WOLF CREEK HERITAGE MUSEUM NOTES
by Virginia Scott

MUSEUM HAPPENINGS

A busy week. We are busy planning for our fundraiser this SATURDAY with gathering auction items and selling tickets. If you haven't got your tickets call the museum for reservations (806-852-2123). If you have auction items, bring them by or call us.

The museum will be open Saturday from 5:30 pm to 6:30 pm if you want to visit prior to the fundraiser at the Lipscomb School.

The fundraiser promises to be entertaining and as always great Bar-B-Que from Alexander's. I hope you will join us.

I traveled to Wheeler on Friday for the Third Annual West Texas Trails Meeting. It was very informative and interesting. Lectures on the different cattle trails and work being done by lay historians on mapping the trails today. Demonstrations of the use of drones and other technologies. We need to explore Lipscomb County for signs and if you know of some old trails, please document them for future researchers. Many of the cattle drives to Dodge City came through Lipscomb County. We also had an update on the search for Marker Trees in Texas. These were trees that were bent to mark crossings or to let people (especially Indians) behind them know that they had passed this way safely.

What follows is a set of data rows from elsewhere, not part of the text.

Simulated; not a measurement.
{"formula": "C16H15NO3S2", "space_group": "P-1", "property": "point defect", "of": {"defect": "O vacancy", "site": ["O", "2i", 0.313, 0.5892, 0.2827]}, "method": {"name": "r²SCAN+rVV10 supercell at one k-point, searched from several starting structures in PBEsol, corrected for its size, and set against HSE06's band edges", "program": "VASP 6.6.1, with our DFT code for the band edges and the permittivity, and pydefect 0.10.1 for the correction", "known_error": "Seven anion vacancies' levels were 0.6 eV from measured ones on average; formation energies were 0.5 eV off for Schottky and Frenkel pairs, nearly all in halides, and a like calculation of neutral oxygen vacancies was 0.8 eV off."}, "notes": ["The remaining notes are on the crystal's structure and ground state.", "In a crystal of molecules, the gap in r²SCAN+rVV10 was typically 35 to 45% narrower than by G₀W₀ in our tests."], "caution": "Some of these results are doubtful; see the notes after them.", "values": {"host_band_gap_eV": 3.35, "stable_charges": [0, -1], "transition_levels": [{"charges": "0/-1", "above_valence_band_eV": 2.87, "below_conduction_band_eV": 0.48}], "formation_energy_with_fermi_level_at_valence_band_top_eV": {"0": -0.02, "-1": 2.85, "-2": 6.23}, "formation_energy_with_fermi_level_in_mid_gap_eV": -0.02, "growth_for_these_energies": {"chemical_potentials_from_elements_at_0_K_eV": {"O": -2.56}, "in_equilibrium_with": ["the phases into which the crystal would decompose, in its place", "elemental C", "solid CH₄ from the Materials Project", "solid H₂O from the Materials Project", "solid (NH₄)₂S₅ from the Materials Project", "solid (NH₄)₂S from OQMD"]}, "unpaired_electrons": {"0": 0, "-1": 1}, "capture_of_a_carrier": {"charge_before": -1, "captures": "hole", "zero_phonon_line_eV": 2.87, "relaxation_energy_eV": 1.26, "mean_phonon_energy_meV": 41, "huang_rhys_factor": 30.5, "classical_barrier_to_nonradiative_capture_eV": 0.52, "emission_peak_if_radiative_eV": 1.61, "emission_width_at_300_K_eV": 0.66}}, "structure": {"cell": {"a": 8.601, "b": 9.143, "c": 11.012, "alpha": 105.73, "beta": 92.1, "gamma": 111.53}, "sites": [["C", "2i", 0.0003, 0.1429, 0.1367], ["C", "2i", 0.077, 0.3285, 0.5622], ["C", "2i", 0.0824, 0.3418, 0.6922], ["C", "2i", 0.0838, 0.7071, 0.5193], ["C", "2i", 0.154, 0.9687, 0.852], ["C", "2i", 0.1641, 0.1563, 0.1818], ["C", "2i", 0.2247, 0.3454, 0.5083], ["C", "2i", 0.2303, 0.3688, 0.766], ["C", "2i", 0.2428, 0.8203, 0.9587], ["C", "2i", 0.292, 0.9473, 0.9064], ["C", "2i", 0.3254, 0.2574, 0.1756], ["C", "2i", 0.3409, 0.0897, 0.2846], ["C", "2i", 0.3729, 0.37, 0.5802], ["C", "2i", 0.3746, 0.3807, 0.7087], ["C", "2i", 0.3797, -0.0052, 0.3613], ["C", "2i", 0.439, 0.2148, 0.2423], ["H", "2i", 0.0302, 0.6673, 0.2639], ["H", "2i", 0.0587, 0.6507, 0.5959], ["H", "2i", 0.1484, 0.8405, 0.5656], ["H", "2i", 0.165, 0.0624, 0.8064], ["H", "2i", 0.1698, 0.665, 0.4632], ["H", "2i", 0.2237, 0.3407, 0.4088], ["H", "2i", 0.2329, 0.3802, 0.8669], ["H", "2i", 0.3196, 0.7756, 0.0062], ["H", "2i", 0.323, 0.8621, 0.3128], ["H", "2i", 0.3328, 0.0176, 0.4528], ["H", "2i", 0.4288, 0.361, 0.0362], ["H", "2i", 0.4227, 0.0219, 0.9059], ["H", "2i", 0.4247, 0.7314, 0.7442], ["H", "2i", 0.4867, 0.3813, 0.5378], ["H", "2i", 0.4837, 0.967, 0.6197], ["O", "2i", 0.1734, 0.0529, 0.2481], ["O", "2i", 0.313, 0.5892, 0.2827], ["O", "2i", 0.4665, 0.6643, 0.1068], ["N", "2i", 0.3635, 0.3777, 0.1113], ["S", "2i", 0.0274, 0.7259, 0.9417], ["S", "2i", 0.433, 0.5728, 0.1983]], "relaxed_in": "r²SCAN+rVV10", "starting_structure": "a measured one from the Crystallography Open Database"}, "ground_state": {"method": "r²SCAN+rVV10", "program": "our DFT code", "energy_above_hull_meV_per_atom": 228, "magnetic_order": "none"}, "notes_on_the_results": {"notes": ["Charges from +2 to −2 were calculated, in a supercell of 74 atoms whose images lie 8.6 Å apart. There, at one mean-value k-point, away from Γ, VASP relaxed ten defect structures with PBEsol, and then, with r²SCAN+rVV10, the best at each charge that the defect held. A relaxation stops, often at its first step in the second functional, once it is predicted to gain under 4 meV more in the first or 8 meV in the second, and that gain is counted. One that runs out of steps may have up to 50 meV left. The size correction (after Kumagai and Oba) uses a static permittivity of 2.7 to 3.9 by axis. Of three sites it is on the one that is lowest at a charge of 0, by 0.26 and 2.46 eV in PBEsol. Its other charges were started only there, and on another site its levels may differ.", "Aligned by the mean electrostatic potential, HSE06's valence-band top lies 0.34 eV below r²SCAN+rVV10's, and its conduction-band bottom 0.35 eV above r²SCAN+rVV10's, whose gap is 2.66 eV with the supercell's settings. Unless it is said below, a deep level stays put while those edges move, so its depth changes by that edge's shift.", "At a charge of 0, its nearest S (at first 1.44 Å away) moves about 0.05 Å inwards. At a charge of −1, with one unpaired electron and 48% of the atoms' spin on one N, one C and one S, its nearest S (at first 1.44 Å away) moves by under 0.05 Å on average.", "By these energies the crystal can't form from H₂, N₂ and O₂ at 1000 K and 1 bar (−0.71 eV for H, −1.03 eV for N and −1.10 eV for O), so, of the growths that its competing phases allow, the one that needs the least of those gases is taken, whether or not it is the best. These energies put the crystal 228 meV per atom above its competing phases of other formulas, so it is taken as level with them, which narrows the chemical potentials' range or fixes them.", "At a charge of −1 the defect can capture a hole from the valence-band top, which frees 2.87 eV. The atoms then move, by 5.1 amu^½ Å in mass-weighted distance, and give 1.26 eV to phonons, so the emission peaks at 1.61 eV. Of that relaxation, 0.08 eV is the correction for the cell's size, mostly for the ions' polarisation beyond it. The motion and its forces are only those within the cell. By the forces that set off that motion, the phonons' mean energy is 41 meV, and so the Huang–Rhys factor is 31. That makes the band 0.54 eV wide at half its height in the cold, and 0.66 eV at 300 K. The two states' parabolas cross 0.52 eV up, which is the classical barrier to capture without light. Any error in HSE06's gap passes into these energies. Stiff modes rule the phonons' mean energy, so the Huang–Rhys factor is a lower bound. In our tests in GaN, this method's emission peaks were 0.15 to 0.9 eV too low.", "With the Fermi level less than 0.49 eV below the conduction-band bottom its energy is below zero, so it would form until it had pushed the Fermi level back. No growth is in equilibrium with so unstable a crystal. Its own atoms' chemical potentials are on average 0.23 eV higher than those that are used, and one element's may be many times that, which would shift the formation energies, but not the levels. When neutral it costs about nothing, so it mixes freely with the host.", "The size correction reaches 2.1 eV, so the energy at a charge of −2 is less sure. HSE06 often makes so wide a gap too narrow, by a few tenths of an eV or, in the widest, by over 2 eV, so levels may lie further from one edge or both than is given, and one just inside the true gap may be missed. The edges' error also passes into the formation energies of charged states, and of those with a shallow or localised carrier.", "The remaining notes are on the crystal's structure and ground state.", "Its volume ends 7% smaller than in the measured structure from which it began. The calculation leaves out thermal and zero-point expansion."]}, "run_times": {"this_property": ["Our DFT code, r²SCAN single point, 2 runs (74 atoms): 18 s (18 k-points) and 26 s (60 k-points) on 16 vCPUs.", "Our DFT code, r²SCAN single point with band energies, 4 runs (74 atoms): from 20 s (18 k-points, bands at 15 k-points) to 56 s (18 k-points, bands at 70 k-points) on 16 vCPUs (Intel Xeon), summing to 2.3 min.", "Our DFT code, HSE06 single point with band energies (74 atoms, 12 k-points, bands at 3 k-points): 5.6 min on 32 vCPUs (Intel Xeon).", "Our DFT code, r²SCAN DFPT Γ-point phonons, permittivity and Born charges with their ground state (74 atoms, 24 k-points, further k-points of its own for the field's response): 7.0 min on 16 vCPUs (Intel Xeon).", "pydefect, finite-size charge corrections, 10 runs: 1 to 3 s each on 4 vCPUs (AMD EPYC), summing to 23 s.", "Its runs, timed or not, include those on the perfect crystal, and any on an element, but not those behind its hull of competing phases."]}}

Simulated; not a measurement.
{"material": "amorphous Si₀.₉Hf₀.₁O₁.₄₅N₀.₃₆ on 4H-SiC", "family": "amorphous insulators on GaN and silicon carbide", "design": {"channel": "4H-SiC", "host": "Si", "guest": "Hf", "share": 0.1, "nitrogen": 0.2}, "what": "one cell of amorphous Si₀.₉Hf₀.₁O₁.₄₅N₀.₃₆", "formula": "Hf4N14O59Si36", "method": "Quenched from the melt with the learned potential PET-MAD, which also gave the vibrations, and relaxed with its cell in r²SCAN (our DFT code). The gap with vibrations is from one snapshot, so its difference from the gap at rest is noisy. A gap is at Γ. It passes over one filled level for every 20 anions, and up to as many empty ones that are spread over fewer than ten atoms. The optical permittivity is from r²SCAN in VASP.", "check_against_measurements": {"summary": "Barriers for holes were compared with 18 photoemission values from three groups, mostly of simple oxides on GaN. A change of insulator within one group's values was 0.63 eV off, against 1.03 eV for predicting no change, but among the metal oxides alone it was hardly better than predicting no change. Barriers for electrons failed the same check (1.6 eV off, no better than no change), and oxynitrides, the interface's own dipole and the other properties are unchecked.", "properties": {"barrier for holes": {"bar": "missed, with an error in a change of 0.63 eV, where 0.5 was allowed and predicting no change gives 1.03", "least_change_taken_as_resolved": "0.65 eV"}}, "failed": {"barrier for electrons": "an error in a change of 1.63 eV, against a bar of 0.50 and 1.60 for predicting no change"}}, "known_limit": "Against 12 measured cases on GaN and SiC, ten of this method's conduction edges were within about 0.8 eV, as often high as low. MgO's was about 3 eV too low, and that of an oxide of Al and Ti 1.5 eV too high. So a change in the barrier for electrons between insulators was no better than predicting none.", "caveats": ["By our own rule, a cell is partly crystallised if its cations' strongest Bragg peak is over half a perfect crystal's. Glassy ones have 0.15 to 0.4 of it, and some lie between.", "The hybrid's gaps of these glasses can miss those of real films by about 2 eV either way. Silica's is 9.9 eV against a measured 8.9 (Afanas'ev and Stesmans, 2000), and MgO's barriers on GaN are 2.3 eV for holes and 0.1 for electrons, against a measured 1.2 and 2.8 (Supardan and colleagues, 2019)."], "quench_ps": 13.8, "partly_crystallised": false, "density_g_cm3": 3.05, "optical_permittivity_zz": 2.657, "gap_ev": {"r2scan": 4.555, "hse06": 5.524, "dielectric_dependent_pbe0": 7.416, "dielectric_dependent_pbe0_with_vibrations": 6.949}, "cations": {"Hf": {"anions_around": 5.25, "median_bond_angstrom": 2.071}, "Si": {"anions_around": 3.972, "median_bond_angstrom": 1.624}}, "largest_force_left_ev_angstrom": 0.028, "structure_from_learned_potential": {"lattice_angstrom": [[11.618, 0.0, 0.0], [0.0, 11.618, 0.0], [0.0, 0.0, 11.618]], "sites_fractional": [["Si", 0.8616, 0.34, 0.5959], ["O", 0.3299, 0.9757, 0.5534], ["O", 0.4891, 0.5637, 0.4867], ["O", 0.398, 0.1843, 0.7194], ["O", 0.1706, 0.3866, 0.7669], ["Si", 0.0126, 0.0912, 0.0024], ["Hf", 0.124, 0.4348, 0.1368], ["O", 0.7403, 0.8263, 0.3498], ["O", 0.959, 0.7707, 0.7014], ["O", 0.8696, 0.1764, 0.2983], ["O", 0.1921, 0.2972, 0.0677], ["Si", 0.1948, 0.3548, 0.6307], ["Si", 0.3073, 0.2914, 0.9929], ["O", 0.5013, 0.8648, 0.0194], ["O", 0.3642, 0.9315, 0.2016], ["N", 0.9109, 0.623, 0.9403], ["Si", 0.3976, 0.571, 0.1459], ["Si", 0.3732, 0.8366, 0.1014], ["O", 0.8369, 0.8301, 0.8758], ["Si", 0.0189, 0.7928, 0.5785], ["O", 0.7731, 0.4162, 0.2764], ["O", 0.9921, 0.5368, 0.7253], ["Si", 0.787, 0.157, 0.4062], ["Si", 0.8506, 0.9049, 0.3955], ["O", 0.4357, 0.6979, 0.8839], ["Si", 0.364, 0.697, 0.7587], ["O", 0.9166, 0.3936, 0.8888], ["O", 0.7103, 0.0341, 0.7759], ["O", 0.0077, 0.155, 0.1237], ["O", 0.541, 0.3493, 0.6735], ["O", 0.8109, 0.7614, 0.0949], ["Si", 0.9556, 0.8628, 0.8041], ["Si", 0.5645, 0.6296, 0.5835], ["O", 0.552, 0.3757, 0.393], ["N", 0.0638, 0.7613, 0.0866], ["N", 0.7676, 0.3696, 0.7083], ["Si", 0.5302, 0.2375, 0.3898], ["Si", 0.0275, 0.6292, 0.0361], ["O", 0.9387, 0.2616, 0.6999], ["Si", 0.4497, 0.0344, 0.2585], ["O", 0.2671, 0.5249, 0.1393], ["N", 0.4795, 0.0341, 0.8596], ["N", 0.2295, 0.0339, 0.7526], ["Si", 0.2233, 0.4835, 0.8535], ["Hf", 0.0757, 0.1216, 0.735], ["O", 0.9626, 0.9911, 0.7481], ["O", 0.3195, 0.4111, 0.9218], ["Hf", 0.9293, 0.7498, 0.2102], ["Si", 0.5353, 0.0106, 0.9957], ["Si", 0.5009, 0.2199, 0.1518], ["Si", 0.4351, 0.276, 0.6271], ["O", 0.0446, 0.6606, 0.5341], ["Si", 0.0218, 0.5323, 0.5871], ["N", 0.2955, 0.8111, 0.7284], ["N", 0.9184, 0.4512, 0.5175], ["Si", 0.974, 0.5173, 0.8613], ["Si", 0.7198, 0.6933, 0.3894], ["Si", 0.581, 0.9797, 0.76], ["O", 0.8439, 0.2966, 0.1081], ["Si", 0.1293, 0.8597, 0.0005], ["O", 0.7083, 0.4771, 0.0652], ["O", 0.6223, 0.2879, 0.1576], ["O", 0.9171, 0.8428, 0.4992], ["O", 0.0498, 0.1709, 0.8943], ["O", 0.8518, 0.6472, 0.3499], ["O", 0.6736, 0.0225, 0.9888], ["N", 0.6596, 0.6756, 0.9469], ["O", 0.143, 0.2286, 0.6126], ["O", 0.6372, 0.599, 0.3257], ["N", 0.1043, 0.5252, 0.9457], ["O", 0.3303, 0.3592, 0.5945], ["N", 0.5029, 0.0762, 0.1194], ["O", 0.44, 0.5176, 0.2661], ["O", 0.5949, 0.8475, 0.8057], ["O", 0.6631, 0.7064, 0.5173], ["Si", 0.8511, 0.3026, 0.8076], ["N", 0.0227, 0.3514, 0.2576], ["O", 0.8887, 0.0332, 0.9652], ["Si", 0.5326, 0.512, 0.3663], ["Si", 0.6137, 0.5347, 0.9808], ["O", 0.1248, 0.885, 0.5856], ["O", 0.7857, 0.2084, 0.8836], ["O", 0.3963, 0.7111, 0.1513], ["O", 0.4242, 0.2954, 0.0668], ["O", 0.304, 0.1729, 0.9217], ["O", 0.2824, 0.5828, 0.7792], ["O", 0.6458, 0.5476, 0.6588], ["O", 0.1046, 0.9916, 0.0309], ["O", 0.8037, 0.025, 0.443], ["O", 0.9389, 0.901, 0.2875], ["O", 0.0734, 0.8369, 0.8752], ["Si", 0.7338, 0.3697, 0.1497], ["Si", 0.2468, 0.9181, 0.6569], ["O", 0.2693, 0.8439, 0.0108], ["N", 0.9952, 0.5687, 0.1704], ["O", 0.8193, 0.2411, 0.5105], ["N", 0.4974, 0.9844, 0.3831], ["Si", 0.5512, 0.7665, 0.9083], ["O", 0.6094, 0.4564, 0.8645], ["Si", 0.9394, 0.2456, 0.2004], ["Si", 0.638, 0.4306, 0.7297], ["Si", 0.4585, 0.0046, 0.5148], ["Hf", 0.9183, 0.4773, 0.3282], ["N", 0.4417, 0.1904, 0.2836], ["O", 0.544, 0.9903, 0.626], ["O", 0.4745, 0.194, 0.5156], ["O", 0.4709, 0.6819, 0.6671], ["Si", 0.3476, 0.0965, 0.8143], ["O", 0.6553, 0.1805, 0.3766], ["O", 0.1404, 0.463, 0.5622], ["Si", 0.7704, 0.0697, 0.8998], ["Si", 0.8031, 0.7224, 0.9604], ["O", 0.4912, 0.5376, 0.0473]]}, "structure_after_r2scan": {"lattice_angstrom": [[11.514, -0.219, 0.175], [-0.219, 11.77, 0.011], [0.175, 0.011, 11.517]], "sites_fractional": [["Si", 0.8507, 0.3377, 0.5986], ["O", 0.3342, 0.9507, 0.5482], ["O", 0.5272, 0.5207, 0.5027], ["O", 0.4112, 0.1673, 0.6843], ["O", 0.1638, 0.3876, 0.7707], ["Si", 0.0111, 0.092, 0.9999], ["Hf", 0.1234, 0.4311, 0.1308], ["O", 0.7434, 0.8237, 0.3582], ["O", 0.9448, 0.7673, 0.7024], ["O", 0.8757, 0.1726, 0.3023], ["O", 0.1902, 0.3003, 0.0508], ["Si", 0.1898, 0.3585, 0.6327], ["Si", 0.3111, 0.2999, 0.9783], ["O", 0.4949, 0.8616, 0.0134], ["O", 0.3622, 0.9278, 0.2051], ["N", 0.9102, 0.6226, 0.9466], ["Si", 0.3913, 0.5799, 0.1672], ["Si", 0.3652, 0.8399, 0.0983], ["O", 0.8373, 0.8297, 0.887], ["Si", 0.0139, 0.7873, 0.5801], ["O", 0.7756, 0.408, 0.2831], ["O", 0.9888, 0.5385, 0.7281], ["Si", 0.7821, 0.156, 0.4062], ["Si", 0.8525, 0.9091, 0.3983], ["O", 0.4441, 0.6823, 0.874], ["Si", 0.3672, 0.696, 0.7532], ["O", 0.9076, 0.3952, 0.8917], ["O", 0.715, 0.0306, 0.7685], ["O", 0.008, 0.1588, 0.1197], ["O", 0.5204, 0.3624, 0.7113], ["O", 0.8158, 0.7575, 0.1073], ["Si", 0.9525, 0.8609, 0.8038], ["Si", 0.5728, 0.616, 0.5943], ["O", 0.5479, 0.3858, 0.3279], ["N", 0.0684, 0.7608, 0.0845], ["N", 0.7551, 0.3701, 0.7142], ["Si", 0.5362, 0.2529, 0.3716], ["Si", 0.0284, 0.6279, 0.0401], ["O", 0.9279, 0.2641, 0.7005], ["Si", 0.4495, 0.035, 0.253], ["O", 0.2692, 0.5121, 0.1565], ["N", 0.48, 0.0318, 0.8469], ["N", 0.2309, 0.0323, 0.7457], ["Si", 0.2211, 0.487, 0.8512], ["Hf", 0.0784, 0.1178, 0.7304], ["O", 0.962, 0.9871, 0.7454], ["O", 0.3242, 0.4248, 0.9157], ["Hf", 0.938, 0.7532, 0.2163], ["Si", 0.5288, 0.0069, 0.9849], ["Si", 0.4978, 0.218, 0.139], ["Si", 0.4392, 0.2894, 0.6264], ["O", 0.0374, 0.658, 0.5333], ["Si", 0.0169, 0.5299, 0.5885], ["N", 0.3104, 0.8171, 0.7438], ["N", 0.9129, 0.4488, 0.52], ["Si", 0.97, 0.5183, 0.8653], ["Si", 0.7276, 0.6907, 0.393], ["Si", 0.5849, 0.9713, 0.7526], ["O", 0.8483, 0.2991, 0.1102], ["Si", 0.127, 0.8633, 0.995], ["O", 0.7139, 0.4855, 0.0853], ["O", 0.6262, 0.2799, 0.1364], ["O", 0.9236, 0.85, 0.4995], ["O", 0.0565, 0.168, 0.8891], ["O", 0.8587, 0.647, 0.3545], ["O", 0.6686, 0.0126, 0.9822], ["N", 0.6588, 0.6763, 0.9599], ["O", 0.1377, 0.2326, 0.6108], ["O", 0.6408, 0.6073, 0.3211], ["N", 0.1023, 0.526, 0.9464], ["O", 0.3277, 0.3628, 0.603], ["N", 0.4917, 0.0758, 0.1059], ["O", 0.4242, 0.5649, 0.3014], ["O", 0.598, 0.8428, 0.8043], ["O", 0.6758, 0.691, 0.5257], ["Si", 0.8412, 0.3046, 0.8098], ["N", 0.0243, 0.3521, 0.2583], ["O", 0.8845, 0.0378, 0.9628], ["Si", 0.5358, 0.5173, 0.3629], ["Si", 0.616, 0.5372, 0.0041], ["O", 0.1291, 0.8684, 0.5959], ["O", 0.7769, 0.2064, 0.8865], ["O", 0.3729, 0.713, 0.142], ["O", 0.4215, 0.2957, 0.0601], ["O", 0.3165, 0.1924, 0.8921], ["O", 0.2744, 0.5871, 0.7699], ["O", 0.6373, 0.5607, 0.7005], ["O", 0.0959, 0.9908, 0.029], ["O", 0.7964, 0.0246, 0.4436], ["O", 0.9418, 0.9064, 0.2868], ["O", 0.0733, 0.8385, 0.8688], ["Si", 0.7358, 0.3676, 0.153], ["Si", 0.2502, 0.9084, 0.6639], ["O", 0.2681, 0.8591, 0.0048], ["N", 0.9991, 0.5684, 0.1754], ["O", 0.8062, 0.2378, 0.515], ["N", 0.505, 0.9857, 0.3747], ["Si", 0.5535, 0.7602, 0.9086], ["O", 0.6135, 0.451, 0.8942], ["Si", 0.9407, 0.2458, 0.2009], ["Si", 0.6311, 0.4347, 0.755], ["Si", 0.4656, 0.9705, 0.5078], ["Hf", 0.9209, 0.4766, 0.3281], ["N", 0.4449, 0.1853, 0.2775], ["O", 0.5532, 0.9695, 0.6157], ["O", 0.502, 0.2546, 0.5066], ["O", 0.4609, 0.6778, 0.6436], ["Si", 0.3548, 0.0993, 0.7961], ["O", 0.6583, 0.1896, 0.3607], ["O", 0.1371, 0.4642, 0.5638], ["Si", 0.7681, 0.0683, 0.8955], ["Si", 0.8048, 0.7209, 0.9717], ["O", 0.4948, 0.5401, 0.0793]]}, "run_times": ["r²SCAN and HSE06 on the channel's crystal in our DFT code (8 atoms): 8 s on 16 vCPUs (Intel Xeon).", "melt, quench and vibrations of the glass with PET-MAD, 6 runs (113 atoms): 2,670 to 3,103 s each on 4 vCPUs (AMD EPYC).", "r²SCAN relaxation of the glass in our DFT code, 6 runs (113 atoms): 217 to 506 s each on 16 vCPUs (Intel Xeon).", "levels of the glass in our DFT code, once with HSE06 and twice with dielectric-dependent PBE0, 6 runs (113 atoms): 261 to 676 s each on 16 vCPUs (Intel Xeon).", "melt and quench of the insulator on the channel with PET-MAD, 10 runs (289 atoms): 1,515 to 3,102 s each on 16 vCPUs (AMD EPYC).", "r²SCAN relaxation of the stack in our DFT code, 10 runs (385 atoms): 220 to 1,001 s each on 16 vCPUs (Intel Xeon)."]}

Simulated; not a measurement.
{"formula": "Ba5Re3O15Br", "space_group": "P6_3cm", "property": "infrared spectrum", "method": {"name": "r²SCAN, from the harmonic vibrations at Γ and the Born charges", "program": "dft", "known_error": "In our tests of r²SCAN on 200 measured infrared and Raman lines of 41 crystals, half of the frequencies were within 1.6% and nine in ten within 7%, soft ones worst, but no intensity was compared with a measurement."}, "notes": ["By symmetry, the optical modes are 24E2, seen in Raman spectra alone; 13A1 + 23E1, seen in both Raman and infrared spectra; and 10A2 + 10B1 + 14B2, seen in neither.", "Only a few kinds of bond are examined in naming a mode's motion, so it may also stretch others.", "The lines are at their harmonic, transverse frequencies. Stability away from Γ wasn't calculated. Intensities are areas, averaged over directions and for a mole of the formula as it's written. A relative one has the largest as 100, and is null where symmetry forbids the line. Brackets give the direction of the field that is absorbed. Only the main shares of the kinetic energy are given.", "The values leave out spin–orbit coupling.", "The remaining notes are on the crystal's structure and ground state.", "The gap in r²SCAN is typically 20 to 30% too narrow, by our tests."], "values": {"infrared_active_lines": 36, "strongest_line_cm-1": 698, "its_intensity_km_per_mol": 5236, "total_intensity_km_per_mol": 14416, "highest_polar_longitudinal_frequency_cm-1": 945, "lines": [{"frequency_cm-1": 41, "symmetry": "E2", "relative_intensity": null, "raman_active": true, "kinetic_energy": "Re 39%, Ba 35%, O 23%"}, {"frequency_cm-1": 51, "symmetry": "E1 (⊥ c)", "relative_intensity": 0, "raman_active": true, "kinetic_energy": "Ba 40%, Re 27%, O 25%"}, {"frequency_cm-1": 53, "symmetry": "A1 (∥ c)", "relative_intensity": 0, "raman_active": true, "kinetic_energy": "Br 88%"}, {"frequency_cm-1": 60, "symmetry": "B2", "relative_intensity": null, "raman_active": false, "kinetic_energy": "Re 47%, Ba 34%, O 19%", "motion": "shifts ReO₅ groups"}, {"frequency_cm-1": 63, "symmetry": "E1 (⊥ c)", "relative_intensity": 0, "raman_active": true, "kinetic_energy": "Ba 45%, Re 38%"}, {"frequency_cm-1": 64, "symmetry": "E2", "relative_intensity": null, "raman_active": true, "kinetic_energy": "Ba 84%"}, {"frequency_cm-1": 65, "symmetry": "B1", "relative_intensity": null, "raman_active": false, "kinetic_energy": "Ba 77%, O 22%"}, {"frequency_cm-1": 68, "symmetry": "A2", "relative_intensity": null, "raman_active": false, "kinetic_energy": "Ba 96%"}, {"frequency_cm-1": 68, "symmetry": "E2", "relative_intensity": null, "raman_active": true, "kinetic_energy": "Re 41%, Ba 39%, O 18%", "motion": "shifts ReO₅ groups"}, {"frequency_cm-1": 71, "symmetry": "A2", "relative_intensity": null, "raman_active": false, "kinetic_energy": "Re 62%, O 23%", "motion": "shifts ReO₅ groups"}, {"frequency_cm-1": 72, "symmetry": "B2", "relative_intensity": null, "raman_active": false, "kinetic_energy": "Ba 64%, O 19%, Re 18%"}, {"frequency_cm-1": 73, "symmetry": "A1 (∥ c)", "relative_intensity": 0, "raman_active": true, "kinetic_energy": "Ba 43%, Re 35%, O 21%"}, {"frequency_cm-1": 73, "symmetry": "B1", "relative_intensity": null, "raman_active": false, "kinetic_energy": "Ba 96%"}, {"frequency_cm-1": 76, "symmetry": "E1 (⊥ c)", "relative_intensity": 0, "raman_active": true, "kinetic_energy": "Ba 82%"}, {"frequency_cm-1": 77, "symmetry": "E2", "relative_intensity": null, "raman_active": true, "kinetic_energy": "Br 75%, Ba 15%"}, {"frequency_cm-1": 86, "symmetry": "E2", "relative_intensity": null, "raman_active": true, "kinetic_energy": "Ba 70%, Re 16%"}, {"frequency_cm-1": 87, "symmetry": "E1 (⊥ c)", "relative_intensity": 2, "raman_active": true, "kinetic_energy": "Ba 65%"}, {"frequency_cm-1": 91, "symmetry": "E1 (⊥ c)", "relative_intensity": 4, "raman_active": true, "kinetic_energy": "Br 66%, Ba 24%"}, {"frequency_cm-1": 92, "symmetry": "A1 (∥ c)", "relative_intensity": 3, "raman_active": true,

Several of the presenters have published books on their topics if interested call me.

HISTORICAL MUSINGS

Frank Ewing was a favorite subject for Jewell LaGeal Dixon in his column the "the Prairie Dog." Frank furnished him with plenty of material for his columns with his many adventures and behaviors. The following is one of Mr. Dixon's favorites :
At a farm auction, a horse came up for sale. Several men had asked the owner the age of the horse and he told them and Frank overheard it, but he never let on that he heard what was being said. After Frank bought the horse, one of the men who had been interested in the horse asked Frank if he knew how old that horse was. Frank said no, but he could look in the horse's mouth and tell. Well, the man said that he didn't believe that Frank could do it. So, Ewing looked in the horse's mouth and promptly announced that he was twenty-six years old the 12th of June. These men were shocked that Frank could look in an old horse's mouth and tell exactly how old he was. Frank never told anyone how he told the horse's age. Frank enjoyed pulling a good joke on those two men. (Prairie Dog column, October 21, 1965).